Trump Impeachment: Scandal Emails Released Hours To Deadline

Trump Impeachment: Scandal Emails Released Hours To Deadline
President Donald Trump

The Trump administration has released a stash of heavily redacted documents about the withholding of military aid to Ukraine just two minutes before the deadline.

As the Senate continued to block attempts to subpoena official records for Donald Trump’s impeachment trial, 192 pages of emails were disclosed under a Freedom of Information request.

They include communications between budget officials on the day of the president’s phone call to Ukrainian president Volodymyr Zelenksy to press for an investigation into his Democrat rival Joe Biden.

American Oversight, the non-profit organisation that requested the documents, said that some of the records have not been given to the US Congress for its impeachment investigation.

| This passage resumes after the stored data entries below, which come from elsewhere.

Simulation summary

We ran TASK on r²SCAN geometries on cubic SiC (3C, F-43m) with 3.12% of the carbon atoms replaced by arsenic (1.5×10²¹ cm⁻³) (neutral dopants in a periodic supercell, undoped r2SCAN lattice parameters, without SOC) (remark: not checked against measurements) and found that its ΔE_V on doping (host-core aligned) is 0.058 eV, its fraction of spectral weight preserved at the valence band edge is 91 %, its projection of the VBM state onto As is 7.4 %, its shift of the conduction band minimum on doping, referenced to the host atomic cores is -0.138 eV, its retained spectral weight at the conduction band minimum (CBM) is 99 % and its atom-projected weight of As at the conduction band edge E_C is 2.4 %.

We ran PBEsol + Landauer transport on C at the Σ9 symmetric tilt GB in bcc Mo with boundary plane (114) and tilt axis [1-10] (solute in interstitial positions, 2.37 per nm² of boundary area) (remark: the same calculation in r2SCAN missed its lab check on pure metals' clean boundaries) and found that its solute-induced increase in specific grain boundary resistance is 0.079 fΩ m², its RA product is 0.921 fΩ m², its average probability of electron reflection is 53.8 % and its Landauer G/A is 0.5849 ×10¹⁵ S/m².

We ran LAK on r²SCAN geometries on an In atom (bonded to 6 O; 3.28 Å from the defect) at an O vacancy holding one H (charge -1; as H on metal; the missing O was bonded to 1 In, 2 Ga and 1 Zn; nearest metals Ga at 1.8 Å, In at 2.0 Å, In at 2.2 Å, Zn at 2.5 Å and In at 3.2 Å) in a-In–Ga–Zn–O with cation ratio In:Ga:Zn = 1:2:1 (remark: such values missed their lab check, which had only other elements; a learned potential made the glass; the structure isn't a minimum in HSE06; metals trap two of the electrons, and in HSE06 such forms are almost never as stable as charge +1) and found that its nuclear quadrupole interaction constant C_Q(¹¹⁵In) is -274 MHz.

We ran rev-vdW-DF2 on r²SCAN+rVV10 geometries on a single Re adatom on suspended graphene with a tetravacancy made by removing one C atom and its three neighbours, each of its 6 edge atoms terminated by one H (remark: the same calculation in r2SCAN+rVV10 missed its lab check; a lower state that displaces an atom of the sheet isn't counted) and found that its energy at the most stable site relative to an adatom on the pristine sheet is -2.07 eV.

We ran HISS on V_O near the a-Al2O3/a-InGa3Zn2O8 interface (1.7 Å into the amorphous InGa3Zn2O8 from interface 2, total charge +1, reaction: H in the O vacancy → the vacancy + H on a nearby anion) (remark: one path at one site in one model; an end point may not be fully relaxed; not checked against measurements) and found that its forward barrier height is 1.93 eV.

When the etch step (*Si)GeF3 + *Si-F → *Si + *Si + GeF4(g) (GeF4 leaving, with a neighbour's F; once the site has reacted with 2 F2; Ge in place of the reacting Si atom) on Si(100)-(2×1), with one F on each dimer atom (1.18 nm² cell) is calculated with transition-state theory on RPBE//r²SCAN+rVV10 (remark: r2SCAN+rVV10 missed its lab check on barriers), the log10 of the rate constant of the barrier-crossing step at 25 °C, with k in s⁻¹ is -19.0, the log10 of the rate constant of the barrier-crossing step at 250 °C, with k in s⁻¹ is -4.9 and the log10 of the rate constant of the barrier-crossing step at 600 °C, with k in s⁻¹ is 2.5.

We ran r²SCAN+rVV10 on a free-standing (110) film of 12 cation layers cut from rock salt (Fm-3m) AlN (bare) (remark: not checked against measurements) and found that its layer-resolved ECoN averaged over both slab faces, cation layer 1 from the surface is 3.9, its layer-resolved ECoN averaged over both slab faces, cation layer 2 from the surface is 5.8, its layer-resolved ECoN averaged over both slab faces, cation layer 3 from the surface is 6.0, its layer-resolved ECoN averaged over both slab faces, cation layer 4 from the surface is 6.0, its layer-resolved ECoN averaged over both slab faces, cation layer 5 from the surface is 6.0 and its layer-resolved ECoN averaged over both slab faces, cation layer 6 from the surface is 6.0.

When the gas-phase reaction PMe2I → PMe2 + I is calculated with ωB97M-V//PBE0-D3(BJ), the BDE at 298 K is 221.5 kJ/mol, the reaction Gibbs energy, Δ_rG, at T = 298 K and p = 1 bar is 182 kJ/mol, the reaction Gibbs energy, Δ_rG, at T = 500 K and p = 1 bar is 156 kJ/mol and the reaction Gibbs energy, Δ_rG, at T = 700 K and p = 1 bar is 130 kJ/mol.

We ran a collision-limit estimate on ωB97M-V//PBE0-D3(BJ) on the gas-phase reaction GeMe3(NEt2) → GeMe3 + NEt2 (remark: not checked against measurements) and found that its log₁₀ of the upper-bound high-pressure-limit rate coefficient in s⁻¹ at 200 °C is -14.4, its log₁₀ of the upper-bound high-pressure-limit rate coefficient in s⁻¹ at 300 °C is -8.5 and its log₁₀ of the upper-bound high-pressure-limit rate coefficient in s⁻¹ at 400 °C is -4.3.

When dicobalt hexacarbonyl tert-butylacetylene adsorbed on 4H-SiC(0001), with one H on each top Si atom (associative (non-dissociative) adsorption at 0.64 nm⁻²) is calculated with ωB97M-V//r²SCAN+rVV10 (remark: not checked against measurements), the binding energy to the surface (negative if bound) is -0.76 eV.

We ran DD-PBE0 on HSE06 geometries on N incorporated on the O sublattice paired with the O vacancy (NO–VO) in m-zirconium(IV) oxide (charge 0, spin 1/2, on the O site with 4 Zr at a mean 2.21 Å and the O site with 3 Zr at a mean 2.09 Å, about C1 symmetry, nucleus: Zr with 6 O at 2.04 to 2.27 Å, with the most spin) (remark: hardly checked against measurements for such a metal; the orbital term is left out, and may be large; the isotropic part lacks core polarization) and found that its ⁹¹Zr anisotropic hyperfine coupling constant b (A∥ = a + 2b) is -14.4 MHz.

We ran rev-vdW-DF2 on one Zn atom filling a monovacancy 2.2 Å beneath the Rh(111) surface (remark: this method missed its lab check on pure metals) and found that its formation energy of substitutional Zn on the Rh site (referenced to the elemental solids) is -0.53 eV and its E_segr from a like site at 4.3 Å depth to this site (negative if exothermic) is -0.30 eV.

When the gas-phase abstraction RhH(CO)4 + H → Rh(CO)4 + H2 is calculated with transition-state theory with Eckart tunneling on CCSD(T)//ωB97X-D3(BJ) (remark: not checked against measurements; its basis overbinds saddles with such heavy atoms, so the barrier is probably too low), the log10 rate constant (cm3 molecule-1 s-1, 100 °C, high-P limit) is -10.6, the log10 rate constant (cm3 molecule-1 s-1, 200 °C, high-P limit) is -10.5, the log10 rate constant (cm3 molecule-1 s-1, 300 °C, high-P limit) is -10.4 and the log10 rate constant (cm3 molecule-1 s-1, 400 °C, high-P limit) is -10.3.

We ran rev-vdW-DF2 on the reaction Ru(CH2CHCH2)2(cod)* + O* → Ru(CH2CHCH2)(cod)* + CH2CHCH2O* on Ru(0001) (cod: 1,5-cyclooctadiene) (remark: this method puts whole depositions too far uphill) and found that its reaction energy with each species adsorbed separately is -1.42 eV.

When the gas-phase dissociative electron attachment e⁻ + Ru(allyl)Cl(CO)3 → RuCl(CO)3 + allyl⁻ is calculated with ωB97M-V//ωB97X-D3(BJ) (remark: not checked against measurements), the thermochemical threshold E_th(0 K) is 2.07 eV.

We ran HSE on Ge incorporated on the Si sublattice (GeSi) in beta-trisilicon tetranitride (ground-state structure at each charge state q) (remark: not checked against measurements) and found that its ε(0/-2) − E_VBM at ΔV/V = -1.5% (hydrostatic) is 4.761 eV, its ε(0/-2) − E_VBM at ΔV/V = +1.5% (hydrostatic) is 4.703 eV, its Fermi level above E_V at which the stable charge state changes between 0 and -2, with -2% biaxial strain in the (001) plane is 4.843 eV, its Fermi level above E_V at which the stable charge state changes between 0 and -2, with +2% biaxial strain in the (001) plane is 4.560 eV, its thermodynamic transition level (0/-2) relative to the valence band maximum, uniaxial stress along [100] giving -1% strain, energetically preferred orientation is 4.708 eV and its thermodynamic transition level (0/-2) relative to the valence band maximum, uniaxial stress along [100] giving +1% strain, energetically preferred orientation is 4.672 eV.

When gaseous YCl3(OMe2)⁺ (doublet, cation of: trichloro(dimethyl ether)yttrium) is calculated with ωB97X-D3(BJ), the highest Cl Hirshfeld spin population is 0.50 and the Hirshfeld spin population on the dimethyl ether ligand is 0.00.

We ran transition-state theory on rev-vdW-DF2//r²SCAN+rVV10 on the etch step (*O)2Si(OH)2 + HF(g) → (*O)SiF(OH)2 + *OH (HF breaking the Si-O back bond, with a neighbouring group of the surface as the proton's relay) on α-quartz SiO2(0001) with 9.7 Q2 silanols (OH groups) per nm² (1.44 nm² surface cell) (remark: r2SCAN+rVV10 missed its lab check on barriers; a higher saddle may lie on the way) and found that its log10 r (r in s⁻¹ per free site) from the gas phase at 1 Torr, 25 °C is -18.5, its log10 r (r in s⁻¹ per free site) from the gas phase at 1 Torr, 250 °C is -9.8, its log10 r (r in s⁻¹ per free site) from the gas phase at 1 Torr, 600 °C is -5.1, its log10 of the rate constant (s⁻¹) from the adsorbed state at 25 °C is -17.0, its log10 of the rate constant (s⁻¹) from the adsorbed state at 250 °C is -4.6 and its log10 of the rate constant (s⁻¹) from the adsorbed state at 600 °C is 2.1.

We ran rev-vdW-DF2 on Mo((CH3)3CN)2(HN(CH3)2)(NH2) adsorbed on Mo/N-terminated β-Mo2N(001) (remark: the program warned about an electronic state) and found that its total net Bader charge summed over the adsorbate atoms is -0.90 e, its adsorbate-induced work function change, one adsorbate per 1.62 nm² is -1.29 eV and its maximum harmonic vibrational wavenumber of the adsorbate is 3406 1/cm.

We ran r²SCAN on V_Ga–3H near the a-HfO2/a-InGa3Zn2O8 interface (3.0 Å into the a-InGa3Zn2O8 from interface 1) (remark: one site in one model; includes a wider rearrangement of the stack; not checked against measurements) and found that its energy required to remove 3 H as free atoms, with the charge staying at 0 is 12.44 eV, its E_bind(3 H) referenced to free atoms, positive for binding, at E_F = midgap of a-InGa3Zn2O8 is 12.44 eV and its E_bind(3 H) referenced to free atoms, positive for binding, at E_F = E_C of a-InGa3Zn2O8 is 11.17 eV.

We ran DFT-LDA on Hf0.5Zr0.5O2 (polar orthorhombic Pca2₁) doped with Sc on 6.25% of the cation sublattice and charge-balanced by vacancies on 1.56% of O sites (ε = +1% (biaxial), (111) film, Hf15Zr15Sc2O63 SQS supercell, uniform P reversal, oxygen moving across the cation planes via a Pbcm structure) (remark: not checked against measurements) and found that its activation barrier for ferroelectric switching is 157.0 meV per formula unit, its energy of the polarization-reversed state with respect to the starting state, for a fixed dopant arrangement is -1.1 meV per formula unit and its P_sp (half the switching charge along c) is 67.6 μC/cm².

When bond scission in a free Ni(CO)2 molecule to form Ni(CO) and CO is calculated with r²SCAN-D4//ωB97X-D3(BJ) (remark: not checked against measurements), the energy required to break the bond at T = 0 K is 2.28 eV.

We ran HSE06 (partly with r²SCAN force constants) + T-matrix and Boltzmann transport on S on As's site in zinc-blende AlAs (space group F-43m) (charge +1, no free-carrier scattering, 1e20 defects/cm³, 300 K, relaxation-time approximation) (remark: the same calculation in r2SCAN missed its lab check on dopants that give free carriers; the defect's scattering is probably a little low) and found that its upper cutoff frequency for 50% of the cumulative phonon thermal conductivity is 2.0 THz and its phonon mean free path at 50% cumulative thermal conductivity is 390 nm.

When gadolinium and titanium co-doped monoclinic ZrO2 (P21/c) on 6.25% and 3.12% of cation sites respectively, with 1.56% of O sites vacant for charge compensation (zero external stress, random alloy modelled by one Zr29Gd2TiO63 SQS) is calculated with r²SCAN+rVV10 (remark: not checked against measurements), the energy difference from the polar Pca2_1 phase, E − E(Pca2_1) is -29.2 meV per formula unit.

“President Trump’s lawyers stood in the Senate on Tuesday arguing that documents are totally unnecessary for the impeachment trial, but these documents give lie to that entire position,” said executive director Austin Evers.

“Despite the Trump Administration’s obstruction and the rhetoric at the trial, the public can now see even more evidence of the president’s corrupt scheme as it unfolded in real time.

“The volume of material released, and the volume of material still secreted away, only highlights how much the administration has withheld from the House, the Senate, and the American public.”

The documents were released in response to a request to the White House’s Office of Management and Budget for “directives and communications that may relate to any effort to pressure the Ukrainian government to investigate one of President Trump’s political opponents as part of an effort to give the president an electoral advantage”.

They begin with an email drawing attention to a news story about the Pentagon’s plans to send $250m in military aid to Ukraine on 19 June 2019.

Further documents reveal a series of communications involving OMB officials, including acting director Russell Voight and associate director Michael Duffey, as well as deputy under secretary of defence Elaine McCusker, who raised questions about the freeze of funding.